What this means for Havel’s legacy

The fate of the Václav Havel Library is now up in the air, with some hints that it may yet survive the current situation, whose roots may go back deeper to long-standing tensions between Havlová, “who had a decisive say in practically everything [and] donors acting on the board of directors only as suppliers of operating capital.”

Those still involved in the project suggested that new donors had been approached, while employees-on-leave wrote to Havlová a few days ago offering to revoke their resignation and come back to work on the condition that both Sedláček and Dušek be dismissed. Just yesterday, new members were appointed to the library’s supervisory and management boards.

 “For me it is sad and bitterly ironic that the library has collapsed in a historical moment when it feels like Havel’s firm-on-Russia, progressive and ultimately optimistic worldview is needed more than ever.”




Ian Willoughby Journalist for Radio Prague International

A lot hangs on whether the former First Lady will allow the library to continue using Havel’s name and personality rights to pursue its activities, and under what conditions.

For many, the crisis speaks to deeper issues about Havel’s legacy today.

Ian Willoughby, an Irish journalist for Radio Prague International and long-standing translator and collaborator with the library, describes his “very positive” experience working with the institution for 15 years. “Working on a freelance basis for an organization preserving and spreading [Havel’s] legacy was a great honor for me,” he says.

The library had in recent years also become a kind of hub for English speakers in Prague.

“I don’t think the collapse will be actively damaging to Havel’s legacy,” says Willoughby. “What it does mean is that the great work library staff have done to bring Havel’s story and philosophy to new generations through its educational programs in particular will no longer happen.”

He adds: “For me it is sad and bitterly ironic that the library has collapsed in a historical moment when it feels like Havel’s firm-on-Russia, progressive and ultimately optimistic worldview is needed more than ever.”

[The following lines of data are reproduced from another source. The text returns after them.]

Machine-learning estimates, not calculations

estimated r2SCAN+rVV10 run on TiTc(110) on PbS(100) (remark: this method failed a lab check: work of separation) finished: ideal work of separation = 2.85 J m-2
estimated r2SCAN+rVV10 run on Hf3Te2(001) on La4Ti3O12(10-14) (remark: this method failed a lab check: work of separation) finished: ideal work of separation = 0.36 J m-2
estimated r2SCAN+rVV10 run on P63/mmc Ti(10-10) on C2/m NbTe2(20-1) finished: ideal work of separation = 2.31 J m-2
estimated r2SCAN+rVV10 run on P63mc InN(11-20) on Fm-3m MgO(100) finished: ideal work of separation = 0.95 J m-2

Surrogate-model predictions

Q: What does estimated r2SCAN+rVV10 give for the Zr(0001) [P6_3/mmc]/Ca3WO6(001) [P2_1/c] interface (remark: this method failed a lab check: work of separation)?
A: The ideal work of separation is 2.31 J/m2.

Q: What does estimated r2SCAN+rVV10 give for the V2AlC(0001) [P6_3/mmc]/Ni3P(101) [I-4] interface?
A: The ideal work of separation is 4.75 J/m2.

Q: What does estimated r2SCAN+rVV10 give for the Ag3Sn(001) [Pmmn]/TaB(001) [Cmcm] interface?
A: The ideal work of separation is 2.61 J/m2.

Task: estimate the estimated r2SCAN+rVV10 result for the ScPt3(110) [Pm-3m]/FeP2(001) [Pnnm] interface (remark: this method failed a lab check: work of separation).
Answer: ideal work of separation 3.55 J/m2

Surrogate-model predictions

ML-r²SCAN+rVV10 run on Cu15Si4(110) with a PdGa(110) overlayer finished: work of separation (WoS) = 3 J/m^2
ML-r²SCAN+rVV10 run on SrZn2P2(10-11) with a MoP2(010) overlayer (remark: this method failed a lab check: work of separation) finished: work of separation (WoS) = 0.8 J/m^2
ML-r²SCAN+rVV10 run on P63/mcm Nb5N6(0001) on Fm-3m NdSb(100) finished: work of separation (WoS) = 1.6 J/m^2
ML-r²SCAN+rVV10 run on CaZn2As2(10-11) with a La2O2S(01-11) overlayer finished: work of separation (WoS) = 1.2 J/m^2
Calculated results with some random noise added

{"formula": "3C-SiC", "case": "Be_i in charge state +2", "xc": "approximate HSE06", "migration barrier (in all three dimensions) [eV]": 1.92}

Surrogate-model predictions

Within estimated r²SCAN+rVV10, a ZrS(001) (P4/nmm)/NbSe3(001) (P2_1/m) stack is found to have an interfacial work of separation of 0.57 J/m2.
Within estimated r²SCAN+rVV10, a Ta2N(0001) (P-31m)/CaAl4O7(100) (C2/c) stack (remark: this method failed a lab check: work of separation) is found to have an interfacial work of separation of 2.19 J/m2.
Within estimated r²SCAN+rVV10, a Li2ZrF6(10-10) (P-31m)/LiCoO2(0001) (R-3m) stack is found to have an interfacial work of separation of 0.76 J/m2.
Within estimated r²SCAN+rVV10, a CdTe(110) (F-43m)/Ag2O3(110) (Fdd2) stack is found to have an interfacial work of separation of 2.12 J/m2.
R-3m RbLuSe2(11-20) on R-3m KErS2(0001) was studied in estimated r²SCAN+rVV10, where its interfacial work of separation equals 0.41 J/m2.
I4/mmm SrGa4(101) on P63/mmc WS2(0001) was studied in estimated r²SCAN+rVV10 (remark: this method failed a lab check: work of separation), where its interfacial work of separation equals 0.76 J/m2.
Im-3m W(100) on P63mc BeO(10-10) was studied in estimated r²SCAN+rVV10 (remark: this method failed a lab check: work of separation), where its interfacial work of separation equals 1.51 J/m2.
Within estimated r²SCAN+rVV10, a PdGa(100) (P2_13)/Hf5Te4(100) (I4/m) stack is found to have an interfacial work of separation of 0.98 J/m2.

Surrogate-model predictions

With ML-predicted r2SCAN, we obtain for Zr in interstitial configuration carrying total charge +2 in SiC (4H) an activation energy for migration of 2.22 eV.
With ML-estimated HSE06, we obtain for the Li_In substitutional defect as a nearest neighbour of a single N atom replacing P in ZB InP (remark: shallow levels aren't counted) a E(-1/-2) − E_VBM of 0.39 eV.
Calculations on Si_i^+2 in HfO2 in P21/c (monoclinic) with ML-predicted r2SCAN yield a migration energy of 2.69 eV.
Calculations on diffusing P interstitials carrying total charge +3 in TiO2 (rutile) with ML-predicted r2SCAN yield a migration barrier of 1.25 eV.
With ML-HSE06, we obtain for Al on Zr's site next to Ba on Zr's site in monoclinic ZrO2 (remark: shallow levels aren't counted) a transition level above valence band (-1/-3) of 2.25 eV.
Calculations on Sc on Zr's site next to interstitial Cl in zircon, ZrSiO4 with surrogate HSE06 yield a reaction energy gain for Sc_Zr(0) + Cl_i(+2) → Sc_Zr–Cl_i(+2) of 0.96 eV.
With ML-estimated HSE06, we obtain for Al on Zn's site next to B on Zn's site in zinc-blende ZnS (remark: shallow levels aren't counted) a CBM-referenced depth of ε(+2/0) of 0.67 eV.
With estimated r2SCAN, we obtain for interstitial Pd diffusion in BN in P63/mmc (hexagonal, charge +2) an energy barrier for diffusion (excluding formation) of 0.43 eV.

Estimated by a model fitted to DFT

| Crystal | Space group | System | Method | Migration barrier [eV] |
|---|---|---|---|---|
| AlN | P6_3mc, no. 186 | vacancy-mediated As diffusion on the Al sublattice, wurtzite, -3 charge state | ML-HSE06 | 2.73 |
| Ga2O3 | C2/m | Lu migration by the interstitial mechanism, β-phase, charge +3 | ML-r2SCAN | 1.24 |
| LiTaO3 | R3c, no. 161 | Ga diffusing interstitially, rhombohedral, +1 charge state | estimated r2SCAN | 1.06 |
| ZrO2 | P2_1/c, no. 14 | Fe diffusing interstitially, monoclinic, +1 charge state | estimated HSE06 | 2.74 |
| CaF2 | Fm-3m, no. 225 | Ga diffusing interstitially, fluorite-type, -1 charge state | ML-predicted HSE06 | 0.74 |
| YF3 | Pnma, no. 62 | Ge diffusing interstitially, orthorhombic, neutral | estimated r2SCAN | 0.69 |
| SnO | P4/nmm, no. 129 | Y diffusing interstitially, tetragonal, +3 charge state | ML-predicted r2SCAN | 1 |
| ZnSe | F-43m, no. 216 | S diffusing interstitially, zinc-blende, -2 charge state | ML-HSE06 | 1.17 |
| WS2 | P6_3/mmc, no. 194 | F diffusing interstitially, bulk 2H, +1 charge state | ML-predicted r2SCAN | 1.31 |
| SrTiO3 | I4/mcm, no. 140 | Cd diffusing interstitially, tetragonal, +2 charge state | estimated HSE06 | 1 |
| Nb | Im-3m, no. 229 | vacancy-mediated Ge diffusion on the Nb sublattice, bcc | surrogate r2SCAN | 1 |
| Y2O3 | Ia-3, no. 206 | vacancy-mediated K diffusion on the Y sublattice, bixbyite, -5 charge state | estimated HSE06 | 2.46 |
| ZrN | Fm-3m, no. 225 | vacancy-mediated Zn diffusion on the Zr sublattice, rock-salt | ML-estimated r2SCAN | 3.45 |
| Sc2O3 | Ia-3 | N migration by the interstitial mechanism, bixbyite, charge +1 | ML-predicted r2SCAN | 1.63 |
| Al2O3 | R-3c, no. 167 | Ag diffusing interstitially, corundum, neutral | ML-predicted HSE06 | 1.32 |
| TiN | Fm-3m, no. 225 | vacancy-mediated Sn diffusion on the N sublattice, rock-salt | estimated r2SCAN | 4.07 |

Estimated by a model fitted to DFT

At the ML-HSE06 level, the nearest-neighbour configuration of S substituting for N and one O atom in place of a host N atom in β-Si3N4 shows an energy gain upon O_N(+1) + S_N(+1) → O_N–S_N(+2) of -0.46 eV.
According to surrogate HSE06, the F_O-Ge_Mg complex in MgO in Fm-3m has a binding energy associated with F_O(+1) + Ge_Mg(0) → F_O–Ge_Mg(+1) of 0.5 eV.
At the estimated HSE06 level, Hf on Zr's site next to Se on O's site in Hf0.5Zr0.5O2 in hafnia's polar orthorhombic form, with Hf and Zr in alternate (001) planes shows a fixed-charge binding energy (q = -2) of 0.69 eV.
According to ML-predicted HSE06, the K-on-Hf substitution next to the Al_Hf substitutional defect in baddeleyite-type HfO2 has a E_B (neutral) of 2.33 eV.
According to estimated HSE06, Mo substituting for Ga directly beside the O monovacancy in β-Ga2O3 has a binding energy (positive if they attract) (Fermi level at the host's own trapped hole's level) of -1.85 eV.
According to estimated HSE06, an interstitial Fe atom adjacent to Cl at an interstitial site in zinc-blende InP has a binding energy associated with Cl_i(0) + Fe_i(+1) → Cl_i–Fe_i(+1) of 0.68 eV.
According to surrogate HSE06, Sc substituting for Ga as a nearest neighbour of Hf on the Ga sublattice in wurtzite GaN has a neutral complex dissociation energy of 0.1 eV.
According to ML-HSE06, the first-neighbour pair formed by a single La atom replacing Be and the Zn_Be substitutional defect in wurtzite BeO has an energy lowering upon pairing, La_Be(-1) + Zn_Be(0) → La_Be–Zn_Be(-1) of 1.58 eV.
Surrogate-model predictions

YB₆(110) (Pm3̄m) grown on CuInSe₂(110) (I4̄2d); ML-predicted r2SCAN+rVV10 (remark: this method failed a lab check: work of separation); ideal work of separation (W_sep): 1.55 J/m2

Some try to find a silver lining to the whole drama. “Tomáš Sedláček succeeded in one thing: to reopen a public debate on the topic of Havel’s legacy,” wrote journalist and philosopher Petr Fischer, including on the question of whether the library bearing his name was upholding and promoting it the right way.

But warning that “we have ceased to be sensitive at all to what Havel says,” he adds: “Havel’s contradictions are more interesting than the effort to create a consensual figure in the historical dimension of some kind of European Gandhi.”